An Enterprise Investment Scheme that backed an online learning business has given investors a 75x return on their money in a little over five years.

The Par Syndicate, a business angel network established by Edinburgh-based venture capital firm Par Equity, acquired Glasgow International Correspondence Schools in late 2012. It has just been sold to a private equity backed MBO.

Although it was a long-established “distance learning” specialist, ICS Learn (as it became known) had an uncertain future. The company was refocused and has experienced five years of growth, transforming itself into a fully fledged online education provider and an innovator with virtual learning environments. The company caters for more than 15,000 online students around the globe.

Par Equity Managing Partner Paul Munn said: “The total return for an initial £1,000 investment is over 75x on a pre-tax basis and over 100x if you take EIS reliefs into account.

“So, this is a huge success story for all concerned – for the investors, for the company and its employees and for the thousands of students who use ICS Learn to build their skills.
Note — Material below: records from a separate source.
formation energy by up to as much again, either way.", "At a charge of +1, with one unpaired electron and 56% of the atoms' spin on one Pt and two As, it has 3 As at 2.51 to 2.57 Å and 3 In at 2.73 Å. At a charge of 0, it has 3 As at 2.56 Å and 3 In at 2.67 to 2.73 Å.", "From its element at 0 K, whatever else that would form, it costs 1.06 eV less.", "Where Pt has a partly filled d or f shell, its levels are less sure, since r²SCAN misplaces such a shell. No run was made at a negative charge, since the search stops where PBEsol shows no level of the defect's own for more electrons, so such a state isn't ruled out.", "These numbers aren't settled, and are only for information. With the Fermi level at the valence-band top, the formation energy came out at 3.03 eV at a charge of +3 and 2.30 eV at +2.", "With the Fermi level at the valence-band top, the formation energy is 3.70 eV at a charge of +4. By these runs that charge is never stable, and in a larger cell the defect may not keep it.", "The chemical potentials rest on energies at 0 K in r²SCAN+rVV10, by our DFT code, of the elements, the host and any competing phases, each relaxed within its symmetry and searched for lower magnetic states in small cells. Those phases were picked from lists of known and predicted crystals by earlier calculations and learned potentials' estimates, so one may have been missed. Unmeasured cells that seem to be only the host with a little of the guest weren't counted."], "on HSE06": ["Our DFT code then relaxed the perfect cell and six of the defect's structures in HSE06, on the same lattice but without dispersion forces. The perfect cell's atoms hardly moved. The valence-band top is the perfect cell's highest level, moved by HSE06's step from its k-point to the true top, and the gap of 0.4 eV is HSE06's by our DFT code.", "At each structure's end our DFT code searched for a lower electronic state, with the net spin free. The atoms were held in that search, so it can miss a state that is lower only once they have moved. For the states that count it found none more than 0.03 eV lower.", "With r²SCAN+rVV10, VASP also relaxed the states that are stable or nearly so in a larger supercell, of 128 atoms whose images lie 17.2 Å apart, and corrected them likewise. That changed their energies by +0.27 eV at +2, +0.12 eV at +1 and +0.12 eV at 0. In that cell they and the perfect crystal were last relaxed with four k-points in place of one, which by itself changed their energies by up to 0.15 eV. HSE06 wasn't run in that cell, and its energies at those charges are given the same changes. Any other charge takes the change of the nearest one that was repeated.", "As the Fermi level rises through the gap, the defect's charge goes from +1 to 0. (+1/0) lies 0.26 eV above the valence-band top and 0.17 eV below the conduction-band bottom. No negative state was found to be stable in the gap.", "Counting from the valence-band top, the study from r²SCAN+rVV10's energies, in the same gap, has (+1/0) at 0.30 eV.", "At a charge of +1, with one unpaired electron and 57% of the atoms' spin on one Pt and two As, it has 3 As at 2.51 to 2.57 Å and 3 In at 2.74 Å. At a charge of 0, it has 3 As at 2.57 Å and 3 In at 2.66 to 2.72 Å.", "The defect's own relaxation in HSE06 gained 0.05 eV at +4, 0.03 eV at +3, 0.02 eV at +2, 0.01 eV at +1 and 0.01 eV at 0.", "At a charge of 0 the defect can capture a hole from the valence-band top, which frees 0.26 eV. The atoms then move, by 3.1 amu^½ Å in mass-weighted distance, and give 0.17 eV to phonons, so the emission peaks at 0.09 eV. Of that relaxation, 0.03 eV is the correction for the cell's size, mostly for the ions' polarisation beyond it. The motion and its forces are only those within the cell. By the forces that set off that motion, the phonons' mean energy is 17 meV, and so the Huang–Rhys factor is 9.8. That makes the band 0.13 eV wide at half its height in the cold, and 0.22 eV at 300 K. The two states' parabolas cross 0.01 eV up, which is the classical barrier to capture without light. Any error in HSE06's gap passes into these energies. Stiff modes rule the phonons' mean energy, so the Huang–Rhys factor is a lower bound. This isn't the light of a transition within Pt's own d or f shells, which wasn't calculated. By these energies so much of what the capture frees goes to phonons that it would hardly give light, so its peak and width are only for information. This hybrid's light, as it's calculated here, wasn't checked against measurement.", "Where Pt has a partly filled d or f shell, its levels are less sure, since its starting structures and spins come from semilocal functionals, and a hybrid too can misplace such a shell. No run was made at a negative charge, since the search stops where PBEsol shows no level of the defect's own for more electrons, so such a state isn't ruled out."], "on DD-RSH-CAM": ["Our DFT code then relaxed the perfect cell and six of the defect's structures in DD-RSH-CAM, on the same lattice but without dispersion forces. The perfect cell's atoms hardly moved. The valence-band top is the perfect cell's highest level, moved by DD-RSH-CAM's step from its k-point to the true top, and the gap of 0.5 eV is DD-RSH-CAM's by our DFT code. DD-RSH-CAM's share of exact exchange falls from 100% at short range to 8% at long range, which is the inverse of the crystal's electronic permittivity, and is half way between at 0.4 Å.", "At each structure's end our DFT code searched for a lower electronic state, with the net spin free. The atoms were held in that search, so it can miss a state that is lower only once they have moved. For the states that count it found none more than 0.03 eV lower.", "With r²SCAN+rVV10, VASP also relaxed the states that are stable or nearly so in a larger supercell, of 128 atoms whose images lie 17.2 Å apart, and corrected them likewise. That changed their energies by +0.27 eV at +2, +0.12 eV at +1 and +0.12 eV at 0. In that cell they and the perfect crystal were last relaxed with four k-points in place of one, which by itself changed their energies by up to 0.15 eV. DD-RSH-CAM wasn't run in that cell, and its energies at those charges are given the same changes. Any other charge takes the change of the nearest one that was repeated.", "As the Fermi level rises through the gap, the defect's charge goes from +1 to 0. (+1/0) lies 0.26 eV above the valence-band top and 0.27 eV below the conduction-band bottom. No negative state was found to be stable in the gap.", "Counting from the valence-band top, the study from r²SCAN+rVV10's energies, in HSE06's gap of 0.4 eV, has (+1/0) at 0.30 eV. That puts (+1/0) 0.12 eV below HSE06's conduction-band bottom.", "At a charge of +1, with one unpaired electron and 55% of the atoms' spin on one Pt and two As, it has 3 As at 2.51 to 2.57 Å and 3 In at 2.74 Å. At a charge of 0, it has 3 As at 2.56 Å and 3 In at 2.66 to 2.72 Å.", "The defect's own relaxation in DD-RSH-CAM gained 0.02 eV at +4, 0.02 eV at +3, 0.01 eV at +2, 0.01 eV at +1 and 0.01 eV at 0.", "At a charge of +1 the defect can capture an electron from the conduction-band bottom, which frees 0.27 eV. The atoms then move, by 3.1 amu^½ Å in mass-weighted distance, and give 0.15 eV to phonons, so the emission peaks at 0.12 eV. Of that relaxation, 0.03 eV is the correction for the cell's size, mostly for the ions' polarisation beyond it. The motion and its forces are only those within the cell. By the forces that set off that motion, the phonons' mean energy is 19 meV, and so the Huang–Rhys factor is 7.9. That makes the band 0.13 eV wide at half its height in the cold, and 0.21 eV at 300 K. The two states' parabolas cross 0.03 eV up, which is the classical barrier to capture without light. Any error in DD-RSH-CAM's gap passes into these energies. Stiff modes rule the phonons' mean energy, so the Huang–Rhys factor is a lower bound. This isn't the light of a transition within Pt's own d or f shells, which wasn't calculated. By these energies so much of what the capture frees goes to phonons that it would hardly give light, so its peak and width are only for information. This hybrid's light, as it's calculated here, wasn't checked against measurement.", "Where Pt has a partly filled d or f shell, its levels are less sure, since its starting structures and spins come from semilocal functionals, and a hybrid too can misplace such a shell. No run was made at a negative charge, since the search stops where PBEsol shows no level of the defect's own for more electrons, so such a state isn't ruled out."]}, "run_times": ["HSE06 single point, with a search for lower states, in our DFT code (54 atoms): 222 s on 8 vCPUs (AMD EPYC).", "HSE06 relaxation, with a search for lower states, in our DFT code, 2 runs (54 to 55 atoms): 117 to 1,058 s each on 8 vCPUs (AMD EPYC, Intel Xeon).", "HSE06 band edges of the host in our DFT code (2 atoms): 5 s on 16 vCPUs (AMD EPYC).", "HSE06 relaxation, with a search for lower states, in our DFT code, 6 runs (55 atoms): 14 to 28 s each on one H200.", "DD-RSH-CAM single point, with a search for lower states, in our DFT code (54 atoms): 244 s on 8 vCPUs (AMD EPYC).", "DD-RSH-CAM relaxation, with a search for lower states, in our DFT code (54 atoms): 112 s on 8 vCPUs (AMD EPYC).", "DD-RSH-CAM band edges of the host in our DFT code (2 atoms): 6 s on 16 vCPUs (AMD EPYC).", "DD-RSH-CAM relaxation, with a search for lower states, in our DFT code, 6 runs (55 atoms): 20 to 36 s each on one H200.", "HSE06 single point, with a search for lower states, in our DFT code (55 atoms): 19 s on one H200.", "DD-RSH-CAM single point, with a search for lower states, in our DFT code (55 atoms): 11 s on one H200.", "HSE06 single point of a reference in our DFT code (1 atoms): 9 s on 8 vCPUs (AMD EPYC).", "r²SCAN+rVV10 single point, with a search for lower states, in our DFT code, 3 runs (54 to 55 atoms): 62 to 149 s each on 8 vCPUs (AMD EPYC).", "r²SCAN+rVV10 single point of a reference in our DFT code (1 atoms): 4 s on 8 vCPUs (AMD EPYC)."]}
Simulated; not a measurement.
{"formula": "LiFeSi2O6", "space_group": "C2/c", "property": "orbital make-up of the electronic states", "method": {"name": "r²SCAN+U (U = 2.5 eV on Fe), with Löwdin's projections of the states", "program": "our DFT code", "known_error": "In our tests on eleven compounds of Cr to Ni, VASP's U, which acts on other orbitals than our DFT code's, gave the d states 1 to 9 points more of the valence edge, in one made the lowest empty state another band's, and moved the d states' centre up by up to 0.4 eV and the anion's p down by up to 0.6 in the five where those were compared, while another choice of orbitals often changes a share by 10 to 60% of itself."}, "notes": ["Our DFT code projects the states on free atoms' orbitals, made orthogonal by Löwdin's method, and our own script averages over energy, so counts and shares are approximate.", "A shell's centre is the mean energy of the middle 80% of its filled states, over all its element's atoms, and its marks are the means around their 10% and 90% points. Its count includes its share of the bonds, so a formally empty shell has one too.", "What a shell has below the lowest energy that is counted, as in the 2s bands of N, O and F, is left out, so its count can be short.", "Energies are from the valence-band top, and states are counted down to −12 eV. A shell may have gaps between its marks, so its centre is a mean and needn't be a level. Weight in a distant band can pull a mark far out, and the centre too.", "The U lowers the filled states of the shell that it acts on and raises the empty ones, so these figures depend on its size.", "The shares of the highest filled and the lowest empty state are means over any states that are degenerate with them. Those within 0.3 eV can differ, since a flatter band nearby can outweigh that state.", "The rest of the states lies in shells that aren't named, such as most elements' outer s, or in no orbital, as between the atoms. Most metals' empty p shells aren't projected on, so their neighbours' counts and shares take in part of that weight.", "The remaining notes are on the crystal's structure and ground state.", "In our tests on oxides, the gap in r²SCAN with a U missed measured ones by 0.5 eV on average, and was about as often too wide as too narrow.", "r²SCAN+U can choose the wrong magnetic order, or give one to a crystal that really has none."], "structure": {"cell": {"a": 9.673, "b": 8.712, "c": 5.302, "beta": 110.26}, "sites": [["Li", "4e", 0, 0.2488, 0.25], ["Fe", "4e", 0, 0.6025, 0.25], ["Si", "8f", 0.2025, 0.0894, 0.7336], ["O", "8f", 0.1169, 0.4145, 0.1498], ["O", "8f", 0.1316, 0.2575, 0.666], ["O", "8f", 0.1441, -0.0044, 0.4506]], "relaxed_in": "r²SCAN+U (U = 2.5 eV on Fe)", "starting_structure": "a measured one from the Crystallography Open Database"}, "values": {"filled_shells": {"Fe 3d": {"electrons_per_atom": 5.6, "centre_eV": -5.56, "lower_mark_eV": -7.0, "upper_mark_eV": -1.7}, "Si 3p": {"electrons_per_atom": 0.9, "centre_eV": -4.66, "lower_mark_eV": -7.0, "upper_mark_eV": -2.0}, "O 2p": {"electrons_per_atom": 5.2, "centre_eV": -2.84, "lower_mark_eV": -6.3, "upper_mark_eV": -0.7}}, "shares_within_0.3_eV_of_the_valence_band_top_percent": {"O 2p": 83, "Fe 3d": 14, "Si 3p": 1, "the rest": 2}, "shares_within_0.3_eV_of_the_conduction_band_bottom_percent": {"Fe 3d": 91, "O 2p": 7, "Si 3p": 1, "the rest": 1}, "shares_of_the_highest_filled_state_percent": {"O 2p": 88, "Fe 3d": 10, "the rest": 2}, "shares_of_the_lowest_empty_state_percent": {"Fe 3d": 90, "O 2p": 8, "Si 3p": 1, "the rest": 1}}, "ground_state": {"method": "r²SCAN+U", "program": "our DFT code", "energy_above_hull_meV_per_atom": 0, "magnetic_order": "antiferromagnetic"}, "run_times": {"this_property": ["Our DFT code, r²SCAN+U single point with density of states (40 atoms, 45 k-points, 462-point k-mesh for the density of states, spin-polarised): 2.1 min on 16 vCPUs (AMD EPYC)."]}}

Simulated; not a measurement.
{"material": "amorphous SiO₂/largely crystalline HfO₂ with an oxide layer of 75% Be and 25% Ti", "family": "dipole layers between amorphous silica and largely crystalline hafnia", "design": {"dopant": "Ti", "codopant": "Be", "share": 75}, "added_cations_1e14_per_cm2": {"Be": 5.44, "Ti": 1.81}, "method": "Learned potentials made this structure. NEP89 quenched the two films, and PET-MAD relaxed them, and then, with every mass set to 25 u, melted the middle of the stack at 5000 K, held it at 3200 K for 4.5 ps, cooled it to 1400 K in 9 ps and then to 100 K, and relaxed it. r²SCAN at 500 eV (PAW, Γ point, dipole correction) then relaxed it for up to 12 steps, towards 0.12 eV/Å. Atoms tagged 0 stayed where the potentials put them, and those tagged 2 moved as one body. The undoped stacks' and crystalline oxides' values were calculated beforehand in the DFT code, with the same PAW files. A threshold shift is the vacuum step of a blank, which is the same stack with a layer of HfO₂, less this stack's.", "check_against_measurements": "This method missed its check: for six elements, differences between mean shifts were 0.32 V off, where 0.25 was allowed and predicting no change gives 0.44. That supports a large change's direction, and not its size. The other quantities are unchecked. No measured shift was compared for Be. Measured with Ti alone, in other stacks: about +0.25 V for 1 nm of its oxide (Maeng et al., Applied Physics Letters 96, 082905, 2010).", "limits": "There is no silicon channel, gate metal or fixed charge, and the layer was put at the interface by hand. The potentials have no explicit long-range electrostatics. PET-MAD's energies favour large dipoles more than r²SCAN's do, so it probably exaggerates differences between layers. The slab's free faces can set its gap. The melt's height is fixed by an assumed volume for each oxide, which the added thickness mostly repeats.", "note": "This is one small glass. Its step scatters from glass to glass by 0.6 to 1.2 V, depending on the layer, so only the mean of many is a prediction. A state's shares are as the DFT code divides it among the atoms, and another division would give other shares.", "zero_of_the_shifts": "The blank only adds HfO₂ to HfO₂, which should shift nothing, yet its vacuum step lies 0.26 ± 0.05 V from that of the stack with no layer, for an unknown cause. So the zero of these shifts is unsure by about that much, and those from the blank were mostly more negative than the measured ones.", "threshold_shift_of_all_cells_V": {"mean": 0.125, "standard_error": 0.074, "cells": 128, "mean_from_the_stack_with_no_layer": 0.389}, "r2SCAN": {"vacuum_step_hafnia_less_silica_eV": -1.558, "slab_gap_eV": 3.716, "highest_filled_state_shares": {"Si": 0.0, "O": 0.93, "Hf": 0.07, "Be": 0.0, "Ti": 0.0}, "lowest_empty_state_shares": {"Si": 0.01, "O": 0.22, "Hf": 0.04, "Be": 0.0, "Ti": 0.73}, "threshold_shift_V": 0.078, "largest_force_left_eV_per_angstrom": 0.119, "dopants": {"Be": {"effective_coordination_number": 3.04, "oxygen_bond_angstrom": 1.551, "share_of_its_oxygens_on_Si": 0.56, "share_of_its_oxygens_on_Hf": 0.62}, "Ti": {"effective_coordination_number": 3.98, "oxygen_bond_angstrom": 1.824, "share_of_its_oxygens_on_Si": 0.62, "share_of_its_oxygens_on_Hf": 0.25}}, "Si_O_Si_bridges": 37, "oxygens_on_one_Si": 22, "O_O_bonds": 0}, "structure_from_the_learned_potentials": {"cell_angstrom": [10.5, 10.5, 28.0], "elements": "Si O Si O O O O O O Si O O Si O O O Si O O O Si O O O Si O O O O O Si O Si Si Si Si Si Si O O O O O Si Si O O O Si O O Si O Si Si O O Si O Si O O O O Si O O O O O Si O O Hf O O O O O O O O Hf Hf O Hf O O Hf O O O O O O O O O Hf Hf Hf Hf Hf Hf Hf O Hf O O O O O Hf Hf Hf Hf O O O Hf O O O Hf O O O Hf O O O O O Hf Hf O O O O Hf O Hf O O Be Be Be Ti O O Be O O O Be O O O O O Ti Be", "tags": "001010011000010001111111000001010000111000110110110101100110010001101110211221221112112121212112221212111221111211212211222211222212122112121221111111111111111111", "positions_angstrom": [[4.132, 8.754, 5.977], [2.688, 8.373, 5.275], [8.319, 9.8, 12.99], [7.721, 10.191, 6.338], [9.168, 8.864, 12.033], [3.812, 10.216, 6.585], [1.936, 1.716, 6.096], [4.151, 2.827, 10.26], [4.179, 0.053, 10.241], [5.612, 3.394, 6.689], [0.353, 2.418, 8.185], [10.269, 0.332, 6.691], [8.254, 7.881, 8.512], [9.114, 2.606, 10.428], [8.756, 3.938, 7.948], [3.432, 5.638, 8.395], [9.342, 2.672, 8.779], [2.118, 1.51, 10.95], [5.662, 8.501, 10.854], [6.594, 2.361, 10.632], [4.157, 9.05, 10.835], [5.962, 4.92, 10.335], [7.853, 3.153, 12.855], [1.406, 6.255, 9.985], [0.407, 1.832, 6.647], [3.043, 1.366, 8.365], [9.001, 9.326, 8.495], [4.945, 4.82, 6.266], [0.233, 7.231, 5.597], [3.451, 9.158, 12.32], [9.237, 6.753, 6.035], [3.315, 7.994, 9.895], [8.638, 3.799, 6.321], [2.546, 6.866, 9.02], [3.883, 5.871, 6.84], [1.753, 7.31, 6.123], [0.922, 5.69, 11.41], [7.12, 3.126, 14.342], [2.365, 10.182, 17.426], [9.83, 2.774, 5.82], [2.514, 5.866, 5.945], [5.71, 3.415, 8.293], [0.308, 1.092, 15.696], [2.967, 9.604, 13.79], [7.04, 8.724, 6.119], [0.243, 1.689, 13.083], [3.425, 5.733, 14.504], [8.46, 1.379, 8.301], [5.614, 3.422, 9.898], [7.883, 0.641, 12.146], [4.424, 7.41, 6.865], [10.121, 5.685, 15.683], [5.634, 8.903, 5.315], [0.325, 0.524, 14.167], [7.918, 2.163, 11.519], [9.16, 6.843, 7.658], [8.917, 5.226, 5.607], [3.376, 1.428, 9.948], [8.096, 7.353, 10.031], [3.354, 1.25, 6.796], [6.888, 8.104, 7.641], [7.536, 6.398, 12.775], [7.098, 3.296, 6.024], [4.581, 2.198, 6.285], [8.854, 0.055, 7.451], [3.576, 0.515, 14.325], [5.586, 2.559, 14.246], [1.863, 7.658, 7.742], [1.354, 9.848, 13.822], [0.695, 4.103, 11.341], [3.844, 7.004, 15.402], [8.114, 7.74, 5.372], [9.2, 1.557, 22.67], [6.873, 1.477, 17.447], [8.185, 5.251, 19.003], [6.391, 1.555, 22.721], [9.201, 5.059, 22.668], [8.145, 8.548, 19.076], [1.461, 3.306, 20.909], [3.956, 8.556, 22.672], [5.439, 7.069, 15.505], [10.412, 1.516, 18.546], [4.393, 6.927, 18.68], [10.495, 10.304, 22.297], [8.013, 3.088, 17.839], [4.261, 3.209, 18.491], [3.951, 1.562, 22.666], [5.491, 5.272, 18.343], [7.828, 1.557, 21.198], [5.262, 8.656, 18.405], [3.992, 6.805, 20.712], [7.868, 6.779, 16.739], [9.206, 8.558, 22.671], [4.668, 6.44, 12.317], [7.103, 4.64, 15.029], [3.948, 5.06, 22.672], [6.39, 5.055, 22.722], [3.986, 3.313, 20.712], [7.131, 4.771, 17.168], [5.245, 6.806, 22.297], [7.251, 7.056, 14.771], [2.579, 5.057, 21.196], [9.76, 3.628, 18.632], [9.265, 6.991, 18.447], [6.217, 6.631, 11.257], [6.711, 3.306, 20.908], [10.498, 6.806, 22.293], [9.345, 6.293, 14.413], [7.334, 8.887, 13.938], [7.824, 1.095, 19.17], [0.163, 8.763, 18.438], [9.237, 3.305, 20.714], [1.61, 5.424, 17.503], [1.519, 1.558, 17.324], [7.828, 5.057, 21.197], [4.15, 10.293, 18.528], [9.24, 10.305, 20.713], [1.141, 5.057, 22.719], [9.344, 4.623, 16.622], [9.253, 10.254, 18.632], [1.14, 1.555, 22.725], [6.397, 8.558, 22.723], [6.714, 10.305, 20.905], [5.24, 3.307, 22.295], [1.086, 5.052, 15.346], [8.355, 0.1, 16.845], [6.716, 6.808, 20.911], [5.248, 10.305, 22.296], [1.464, 10.307, 20.909], [3.99, 10.303, 20.714], [1.064, 3.529, 17.599], [9.24, 6.808, 20.711], [3.238, 6.727, 16.919], [2.583, 8.558, 21.197], [2.577, 1.557, 21.198], [3.256, 2.543, 16.634], [2.985, 5.033, 18.957], [1.467, 6.808, 20.903], [2.397, 3.451, 13.491], [10.491, 3.305, 22.298], [0.228, 5.492, 18.932], [7.832, 8.557, 21.199], [1.147, 8.555, 22.72], [2.785, 8.432, 19.099], [2.112, 4.848, 14.156], [9.153, 7.677, 11.148], [1.649, 9.023, 18.225], [4.451, 1.709, 15.395], [2.793, 1.693, 19.041], [1.904, 5.968, 12.664], [8.824, 0.818, 15.552], [9.957, 6.39, 11.705], [9.279, 10.424, 14.234], [5.176, 0.49, 16.561], [9.035, 6.136, 12.912], [3.252, 8.387, 14.827], [0.138, 6.825, 16.762], [7.842, 2.029, 15.34], [5.302, 1.495, 18.873], [5.683, 3.166, 16.954], [1.475, 2.698, 12.192], [3.413, 6.109, 12.96]]}, "structure_after_r2SCAN": {"cell_angstrom": [10.5, 10.5, 28.0], "elements": "Si O Si O O O O O O Si O O Si O O O Si O O O Si O O O Si O O O O O Si O Si Si Si Si Si Si O O O O O Si Si O O O Si O O Si O Si Si O O Si O Si O O O O Si O O O O O Si O O Hf O O O O O O O O Hf Hf O Hf O O Hf O O O O O O O O O Hf Hf Hf Hf Hf Hf Hf O Hf O O O O O Hf Hf Hf Hf O O O Hf O O O Hf O O O Hf O O O O O Hf Hf O O O O Hf O Hf O O Be Be Be Ti O O Be O O O Be O O O O O Ti Be", "tags": "001010011000010001111111000001010000111000110110110101100110010001101110211221221112112121212112221212111221111211212211222211222212122112121221111111111111111111", "positions_angstrom": [[4.132, 8.754, 5.977], [2.688, 8.373, 5.275], [8.414, 9.789, 12.85], [7.721, 10.191, 6.338], [9.272, 8.846, 11.909], [3.812, 10.216, 6.585], [1.936, 1.716, 6.096], [4.17, 2.802, 10.28], [4.323, 0.045, 10.102], [5.612, 3.394, 6.689], [0.353, 2.418, 8.185], [10.269, 0.332, 6.691], [8.254, 7.881, 8.512], [9.173, 2.617, 10.408], [8.756, 3.938, 7.948], [3.432, 5.638, 8.395], [9.342, 2.672, 8.779], [2.199, 1.366, 10.932], [5.77, 8.517, 10.718], [6.639, 2.361, 10.59], [4.262, 9.05, 10.712], [5.951, 4.902, 10.328], [7.98, 3.189, 12.746], [1.378, 6.299, 9.95], [0.407, 1.832, 6.647], [3.043, 1.366, 8.365], [9.001, 9.326, 8.495], [4.945, 4.82, 6.266], [0.233, 7.231, 5.597], [3.56, 9.217, 12.18], [9.237, 6.753, 6.035], [3.367, 7.986, 9.848], [8.638, 3.799, 6.321], [2.546, 6.866, 9.02], [3.883, 5.871, 6.84], [1.753, 7.31, 6.123], [0.938, 5.633, 11.333], [7.226, 3.144, 14.21], [2.538, 10.201, 17.205], [9.83, 2.774, 5.82], [2.514, 5.866, 5.945], [5.71, 3.415, 8.293], [0.448, 1.081, 15.536], [3.071, 9.626, 13.645], [7.04, 8.724, 6.119], [0.314, 1.69, 12.954], [3.525, 5.724, 14.352], [8.46, 1.379, 8.301], [5.624, 3.404, 9.89], [7.952, 0.639, 12.052], [4.424, 7.41, 6.865], [10.257, 5.681, 15.497], [5.634, 8.903, 5.315], [0.431, 0.508, 14.017], [7.974, 2.162, 11.452], [9.16, 6.843, 7.658], [8.917, 5.226, 5.607], [3.446, 1.384, 9.919], [8.122, 7.307, 10.01], [3.354, 1.25, 6.796], [6.888, 8.104, 7.641], [7.558, 6.389, 12.685], [7.098, 3.296, 6.024], [4.581, 2.198, 6.285], [8.854, 0.055, 7.451], [3.649, 0.544, 14.186], [5.704, 2.576, 14.054], [1.863, 7.658, 7.742], [1.454, 9.827, 13.676], [0.798, 4.046, 11.188], [3.968, 7.004, 15.223], [8.114, 7.74, 5.372], [9.402, 1.58, 22.452], [7.033, 1.485, 17.266], [8.361, 5.262, 18.813], [6.593, 1.577, 22.502], [9.403, 5.082, 22.45], [8.335, 8.568, 18.871], [1.663, 3.329, 20.691], [4.158, 8.578, 22.453], [5.559, 7.044, 15.372], [10.589, 1.522, 18.335], [4.562, 6.952, 18.461], [10.697, 10.327, 22.079], [8.161, 3.097, 17.66], [4.432, 3.231, 18.286], [4.153, 1.585, 22.448], [5.643, 5.287, 18.165], [8.03, 1.579, 20.979], [5.436, 8.676, 18.184], [4.194, 6.828, 20.493], [8.017, 6.796, 16.588], [9.409, 8.58, 22.453], [4.68, 6.566, 12.204], [7.224, 4.643, 14.894], [4.15, 5.082, 22.454], [6.592, 5.078, 22.504], [4.188, 3.336, 20.493], [7.28, 4.779, 17.007], [5.447, 6.829, 22.079], [7.37, 7.099, 14.652], [2.782, 5.08, 20.977], [9.926, 3.635, 18.416], [9.439, 7.005, 18.243], [6.249, 6.637, 11.164], [6.913, 3.329, 20.69], [10.7, 6.829, 22.075], [9.424, 6.262, 14.26], [7.405, 8.916, 13.797], [8.011, 1.105, 18.963], [0.346, 8.785, 18.199], [9.439, 3.328, 20.496], [1.762, 5.422, 17.305], [1.689, 1.574, 17.121], [8.03, 5.079, 20.979], [4.321, 10.307, 18.31], [9.442, 10.327, 20.495], [1.344, 5.08, 22.5], [9.488, 4.635, 16.458], [9.431, 10.265, 18.415], [1.343, 1.578, 22.506], [6.599, 8.58, 22.505], [6.916, 10.328, 20.687], [5.442, 3.329, 22.077], [1.197, 5.016, 15.154], [8.479, 0.084, 16.649], [6.918, 6.83, 20.692], [5.45, 10.327, 22.077], [1.666, 10.329, 20.691], [4.193, 10.326, 20.496], [1.225, 3.533, 17.397], [9.443, 6.83, 20.493], [3.36, 6.757, 16.736], [2.785, 8.58, 20.979], [2.779, 1.58, 20.98], [3.416, 2.59, 16.444], [3.147, 5.051, 18.751], [1.669, 6.831, 20.685], [2.529, 3.412, 13.345], [10.693, 3.328, 22.079], [0.396, 5.499, 18.729], [8.035, 8.579, 20.98], [1.35, 8.578, 22.502], [2.963, 8.46, 18.881], [2.217, 4.815, 13.981], [9.194, 7.602, 11.105], [1.832, 9.03, 17.98], [4.582, 1.727, 15.218], [2.966, 1.701, 18.829], [1.946, 5.921, 12.564], [8.907, 0.799, 15.362], [9.956, 6.277, 11.627], [9.391, 10.4, 14.085], [5.316, 0.508, 16.364], [9.026, 6.006, 12.808], [3.401, 8.393, 14.646], [0.29, 6.831, 16.548], [7.961, 2.029, 15.17], [5.469, 1.51, 18.678], [5.842, 3.18, 16.764], [1.579, 2.658, 12.07], [3.448, 6.153, 12.83]]}, "run_times": ["melt and quench of 2 cells with the learned potential PET-MAD, 64 runs (162 atoms): 3,351 to 7,059 s each on 4 vCPUs (AMD EPYC).", "r²SCAN relaxation, 128 runs (162 atoms): 124 to 1,234 s each on 16 vCPUs (AMD EPYC, Intel Xeon).", "HSE06 single point, 4 runs (162 atoms): 381 to 1,154 s each on 16 vCPUs (AMD EPYC, Intel Xeon)."]}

“It demonstrates the power of EIS and the importance of releasing capital to finance and develop promising UK businesses, particularly those in knowledge-intensive sectors.”

Munn added: “Having achieved a significant transformation of the business, we saw there was a clear opportunity for a strong exit.

“On balance, although the board did weigh the potential to continue to operate and grow the business, it was felt that new owners would better support further expansion.

“We exited in the knowledge that ICS Learn is now a leading provider in every sector that it focuses on and the fastest-growing online education business in the country.

“Par Equity has now invested over £50 million in 45 companies, the sale of ICS Learn brings the number of exits for Par Equity investors to 12 (both positive and negative). These twelve exits have generated aggregate proceeds of £38.0 million on investment of £7.8 million, representing a cash-on-cash multiple of 4.9x and a realised IRR of 41%.”